- _WHAT NEEDS TO BE DONE_
After finding the line with "At the r²SCAN level, Nd2MgSnO6" in the data below, set down exactly each line through the one with "r2SCAN+U & 0.92 \\", inclusive, and stop there.

Dataset excerpts:
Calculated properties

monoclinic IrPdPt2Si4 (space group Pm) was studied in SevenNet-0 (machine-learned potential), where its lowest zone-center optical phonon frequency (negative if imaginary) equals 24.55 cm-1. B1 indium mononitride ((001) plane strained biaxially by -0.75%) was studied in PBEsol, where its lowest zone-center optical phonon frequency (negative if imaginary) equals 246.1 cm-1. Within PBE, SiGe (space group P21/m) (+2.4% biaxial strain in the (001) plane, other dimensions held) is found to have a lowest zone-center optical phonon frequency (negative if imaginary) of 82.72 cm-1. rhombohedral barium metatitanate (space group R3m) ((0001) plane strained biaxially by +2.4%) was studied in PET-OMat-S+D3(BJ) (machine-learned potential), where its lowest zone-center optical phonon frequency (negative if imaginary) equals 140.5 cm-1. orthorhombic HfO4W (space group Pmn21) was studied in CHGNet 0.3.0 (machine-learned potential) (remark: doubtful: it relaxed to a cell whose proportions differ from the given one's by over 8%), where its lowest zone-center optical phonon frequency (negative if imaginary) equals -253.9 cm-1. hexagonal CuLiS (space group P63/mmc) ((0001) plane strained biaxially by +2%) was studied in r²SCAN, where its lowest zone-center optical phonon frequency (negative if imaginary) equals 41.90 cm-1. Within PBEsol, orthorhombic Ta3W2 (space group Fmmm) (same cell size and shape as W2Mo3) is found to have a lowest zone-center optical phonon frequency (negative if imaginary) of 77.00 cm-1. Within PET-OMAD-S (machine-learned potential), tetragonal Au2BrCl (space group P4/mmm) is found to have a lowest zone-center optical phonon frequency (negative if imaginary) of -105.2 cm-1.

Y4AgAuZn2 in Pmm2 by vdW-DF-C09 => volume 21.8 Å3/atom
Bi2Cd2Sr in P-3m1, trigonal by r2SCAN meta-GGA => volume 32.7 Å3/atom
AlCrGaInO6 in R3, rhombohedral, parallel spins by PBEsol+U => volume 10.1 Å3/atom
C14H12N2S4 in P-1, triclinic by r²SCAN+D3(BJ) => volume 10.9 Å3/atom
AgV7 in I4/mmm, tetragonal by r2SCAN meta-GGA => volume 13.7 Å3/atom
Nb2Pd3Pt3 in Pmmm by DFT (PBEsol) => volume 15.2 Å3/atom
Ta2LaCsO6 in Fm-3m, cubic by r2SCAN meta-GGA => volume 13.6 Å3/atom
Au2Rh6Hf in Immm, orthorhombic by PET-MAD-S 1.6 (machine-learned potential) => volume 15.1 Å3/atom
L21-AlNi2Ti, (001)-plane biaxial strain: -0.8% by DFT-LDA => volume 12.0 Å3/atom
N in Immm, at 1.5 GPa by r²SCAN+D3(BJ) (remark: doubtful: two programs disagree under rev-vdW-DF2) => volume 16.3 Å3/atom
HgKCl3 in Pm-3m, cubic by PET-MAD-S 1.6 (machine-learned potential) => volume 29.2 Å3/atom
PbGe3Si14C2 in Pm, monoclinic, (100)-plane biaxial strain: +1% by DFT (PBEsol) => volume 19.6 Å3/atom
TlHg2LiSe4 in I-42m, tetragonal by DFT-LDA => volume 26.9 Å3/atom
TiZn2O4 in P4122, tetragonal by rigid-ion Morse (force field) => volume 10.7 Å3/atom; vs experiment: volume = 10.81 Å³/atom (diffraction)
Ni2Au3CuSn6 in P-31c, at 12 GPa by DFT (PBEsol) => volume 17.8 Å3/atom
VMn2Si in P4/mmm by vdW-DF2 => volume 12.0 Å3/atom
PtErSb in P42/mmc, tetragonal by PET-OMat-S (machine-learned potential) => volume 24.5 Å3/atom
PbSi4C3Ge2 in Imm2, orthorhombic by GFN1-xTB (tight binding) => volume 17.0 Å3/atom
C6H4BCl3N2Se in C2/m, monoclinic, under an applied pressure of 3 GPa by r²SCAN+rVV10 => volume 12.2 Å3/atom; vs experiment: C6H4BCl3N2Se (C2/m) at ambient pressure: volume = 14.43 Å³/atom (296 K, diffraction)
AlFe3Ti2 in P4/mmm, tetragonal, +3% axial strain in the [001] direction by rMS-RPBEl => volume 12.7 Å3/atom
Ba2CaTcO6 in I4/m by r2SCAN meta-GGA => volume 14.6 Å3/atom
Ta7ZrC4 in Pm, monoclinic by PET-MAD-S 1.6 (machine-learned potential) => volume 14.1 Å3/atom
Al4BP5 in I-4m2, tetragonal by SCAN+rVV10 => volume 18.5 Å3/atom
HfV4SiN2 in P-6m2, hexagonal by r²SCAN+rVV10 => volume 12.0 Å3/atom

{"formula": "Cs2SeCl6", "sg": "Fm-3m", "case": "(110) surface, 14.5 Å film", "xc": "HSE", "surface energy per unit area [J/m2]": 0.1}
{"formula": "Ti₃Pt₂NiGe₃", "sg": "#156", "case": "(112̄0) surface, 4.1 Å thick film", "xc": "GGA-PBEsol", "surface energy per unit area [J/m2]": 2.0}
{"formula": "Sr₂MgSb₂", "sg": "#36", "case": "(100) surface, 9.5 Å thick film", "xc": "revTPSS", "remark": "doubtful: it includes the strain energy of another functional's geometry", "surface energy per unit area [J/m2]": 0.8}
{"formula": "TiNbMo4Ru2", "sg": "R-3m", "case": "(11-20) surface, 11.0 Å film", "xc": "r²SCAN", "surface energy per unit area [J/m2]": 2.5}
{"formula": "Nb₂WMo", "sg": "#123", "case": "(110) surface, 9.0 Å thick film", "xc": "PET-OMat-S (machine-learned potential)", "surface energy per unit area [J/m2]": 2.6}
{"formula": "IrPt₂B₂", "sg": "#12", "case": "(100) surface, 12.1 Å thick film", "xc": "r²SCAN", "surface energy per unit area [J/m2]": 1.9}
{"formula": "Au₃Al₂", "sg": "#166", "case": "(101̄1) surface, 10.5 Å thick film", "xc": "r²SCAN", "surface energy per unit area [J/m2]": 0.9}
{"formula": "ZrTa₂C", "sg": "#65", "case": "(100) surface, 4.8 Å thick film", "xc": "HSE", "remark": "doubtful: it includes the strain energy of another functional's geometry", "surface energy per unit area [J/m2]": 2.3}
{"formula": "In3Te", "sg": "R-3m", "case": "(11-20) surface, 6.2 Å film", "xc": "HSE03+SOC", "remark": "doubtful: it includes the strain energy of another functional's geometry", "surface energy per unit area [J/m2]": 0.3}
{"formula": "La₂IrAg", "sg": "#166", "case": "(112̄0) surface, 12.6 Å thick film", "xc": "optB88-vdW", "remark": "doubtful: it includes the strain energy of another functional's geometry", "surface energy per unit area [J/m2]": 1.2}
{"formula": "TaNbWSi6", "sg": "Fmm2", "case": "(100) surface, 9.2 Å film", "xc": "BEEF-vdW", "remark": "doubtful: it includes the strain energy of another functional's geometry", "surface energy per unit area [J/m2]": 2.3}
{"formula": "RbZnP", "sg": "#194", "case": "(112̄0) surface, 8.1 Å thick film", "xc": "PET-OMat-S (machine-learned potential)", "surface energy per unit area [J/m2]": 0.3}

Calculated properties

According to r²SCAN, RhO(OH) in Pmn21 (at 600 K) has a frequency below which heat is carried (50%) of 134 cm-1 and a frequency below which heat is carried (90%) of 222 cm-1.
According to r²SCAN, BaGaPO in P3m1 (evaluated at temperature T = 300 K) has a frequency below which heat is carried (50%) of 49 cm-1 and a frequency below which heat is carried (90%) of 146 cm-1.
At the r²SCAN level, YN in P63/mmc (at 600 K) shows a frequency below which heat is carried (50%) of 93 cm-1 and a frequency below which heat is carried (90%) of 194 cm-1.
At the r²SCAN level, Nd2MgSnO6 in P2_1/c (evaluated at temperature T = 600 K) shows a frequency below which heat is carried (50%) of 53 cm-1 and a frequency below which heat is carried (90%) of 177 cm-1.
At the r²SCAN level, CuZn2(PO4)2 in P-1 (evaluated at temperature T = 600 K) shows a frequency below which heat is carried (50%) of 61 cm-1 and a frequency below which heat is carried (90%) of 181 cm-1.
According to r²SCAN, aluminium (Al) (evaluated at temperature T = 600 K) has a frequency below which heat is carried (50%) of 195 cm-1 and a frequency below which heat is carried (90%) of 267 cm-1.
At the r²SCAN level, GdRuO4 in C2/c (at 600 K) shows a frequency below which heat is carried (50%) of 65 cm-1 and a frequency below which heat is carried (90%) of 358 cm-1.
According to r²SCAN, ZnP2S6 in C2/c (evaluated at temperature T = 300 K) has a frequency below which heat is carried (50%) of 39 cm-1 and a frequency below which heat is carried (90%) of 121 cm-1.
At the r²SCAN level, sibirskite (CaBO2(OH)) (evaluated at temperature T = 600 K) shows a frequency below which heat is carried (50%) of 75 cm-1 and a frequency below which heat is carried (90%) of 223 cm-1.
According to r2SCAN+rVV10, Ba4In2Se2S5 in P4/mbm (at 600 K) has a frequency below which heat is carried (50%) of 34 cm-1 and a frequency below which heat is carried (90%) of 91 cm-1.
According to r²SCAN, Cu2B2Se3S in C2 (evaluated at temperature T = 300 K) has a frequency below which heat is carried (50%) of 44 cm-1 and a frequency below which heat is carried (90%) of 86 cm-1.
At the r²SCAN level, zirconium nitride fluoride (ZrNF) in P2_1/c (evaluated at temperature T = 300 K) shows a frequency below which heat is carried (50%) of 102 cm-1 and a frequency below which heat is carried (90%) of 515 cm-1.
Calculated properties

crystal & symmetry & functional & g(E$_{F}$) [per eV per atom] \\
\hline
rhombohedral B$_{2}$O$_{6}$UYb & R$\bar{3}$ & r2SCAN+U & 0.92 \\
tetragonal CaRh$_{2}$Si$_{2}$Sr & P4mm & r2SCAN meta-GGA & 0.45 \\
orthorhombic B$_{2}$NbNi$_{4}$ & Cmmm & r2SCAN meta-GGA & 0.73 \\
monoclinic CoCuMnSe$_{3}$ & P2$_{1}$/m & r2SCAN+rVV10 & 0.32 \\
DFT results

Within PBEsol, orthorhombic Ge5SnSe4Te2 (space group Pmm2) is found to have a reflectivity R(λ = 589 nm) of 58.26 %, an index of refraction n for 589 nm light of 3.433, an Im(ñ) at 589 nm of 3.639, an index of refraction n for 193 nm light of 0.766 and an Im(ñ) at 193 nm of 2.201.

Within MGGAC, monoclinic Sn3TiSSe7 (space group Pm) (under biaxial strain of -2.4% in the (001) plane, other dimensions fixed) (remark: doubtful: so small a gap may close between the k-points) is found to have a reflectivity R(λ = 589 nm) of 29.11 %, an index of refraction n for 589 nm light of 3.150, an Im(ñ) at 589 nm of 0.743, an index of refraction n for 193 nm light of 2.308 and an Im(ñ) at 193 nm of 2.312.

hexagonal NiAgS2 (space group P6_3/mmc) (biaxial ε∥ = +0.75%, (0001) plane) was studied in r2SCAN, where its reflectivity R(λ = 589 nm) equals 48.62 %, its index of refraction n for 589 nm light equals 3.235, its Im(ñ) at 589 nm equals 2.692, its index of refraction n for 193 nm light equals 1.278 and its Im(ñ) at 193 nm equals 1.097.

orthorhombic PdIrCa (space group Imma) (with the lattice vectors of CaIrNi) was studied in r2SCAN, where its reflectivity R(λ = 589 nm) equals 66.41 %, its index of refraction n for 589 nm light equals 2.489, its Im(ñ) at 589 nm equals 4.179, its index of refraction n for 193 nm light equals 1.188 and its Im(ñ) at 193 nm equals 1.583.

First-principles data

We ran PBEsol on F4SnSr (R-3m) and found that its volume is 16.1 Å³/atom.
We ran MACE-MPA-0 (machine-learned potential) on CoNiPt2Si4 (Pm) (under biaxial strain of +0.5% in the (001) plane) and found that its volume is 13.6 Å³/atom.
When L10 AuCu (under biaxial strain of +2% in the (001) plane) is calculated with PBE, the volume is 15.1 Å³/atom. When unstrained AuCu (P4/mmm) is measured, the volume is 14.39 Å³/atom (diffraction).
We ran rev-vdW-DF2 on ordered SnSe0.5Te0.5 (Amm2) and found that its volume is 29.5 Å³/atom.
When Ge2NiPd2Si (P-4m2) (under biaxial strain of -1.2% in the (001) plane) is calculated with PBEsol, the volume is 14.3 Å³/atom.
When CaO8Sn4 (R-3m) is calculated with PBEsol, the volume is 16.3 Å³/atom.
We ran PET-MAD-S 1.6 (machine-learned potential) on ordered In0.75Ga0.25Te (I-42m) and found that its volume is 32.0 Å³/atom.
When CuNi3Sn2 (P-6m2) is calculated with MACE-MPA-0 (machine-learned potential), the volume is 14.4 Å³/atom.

- _EXERCISE RESULT_
At the r²SCAN level, Nd2MgSnO6 in P2_1/c (evaluated at temperature T = 600 K) shows a frequency below which heat is carried (50%) of 53 cm-1 and a frequency below which heat is carried (90%) of 177 cm-1.
At the r²SCAN level, CuZn2(PO4)2 in P-1 (evaluated at temperature T = 600 K) shows a frequency below which heat is carried (50%) of 61 cm-1 and a frequency below which heat is carried (90%) of 181 cm-1.
According to r²SCAN, aluminium (Al) (evaluated at temperature T = 600 K) has a frequency below which heat is carried (50%) of 195 cm-1 and a frequency below which heat is carried (90%) of 267 cm-1.
At the r²SCAN level, GdRuO4 in C2/c (at 600 K) shows a frequency below which heat is carried (50%) of 65 cm-1 and a frequency below which heat is carried (90%) of 358 cm-1.
According to r²SCAN, ZnP2S6 in C2/c (evaluated at temperature T = 300 K) has a frequency below which heat is carried (50%) of 39 cm-1 and a frequency below which heat is carried (90%) of 121 cm-1.
At the r²SCAN level, sibirskite (CaBO2(OH)) (evaluated at temperature T = 600 K) shows a frequency below which heat is carried (50%) of 75 cm-1 and a frequency below which heat is carried (90%) of 223 cm-1.
According to r2SCAN+rVV10, Ba4In2Se2S5 in P4/mbm (at 600 K) has a frequency below which heat is carried (50%) of 34 cm-1 and a frequency below which heat is carried (90%) of 91 cm-1.
According to r²SCAN, Cu2B2Se3S in C2 (evaluated at temperature T = 300 K) has a frequency below which heat is carried (50%) of 44 cm-1 and a frequency below which heat is carried (90%) of 86 cm-1.
At the r²SCAN level, zirconium nitride fluoride (ZrNF) in P2_1/c (evaluated at temperature T = 300 K) shows a frequency below which heat is carried (50%) of 102 cm-1 and a frequency below which heat is carried (90%) of 515 cm-1.
Calculated properties

crystal & symmetry & functional & g(E$_{F}$) [per eV per atom] \\
\hline
rhombohedral B$_{2}$O$_{6}$UYb & R$\bar{3}$ & r2SCAN+U & 0.92 \\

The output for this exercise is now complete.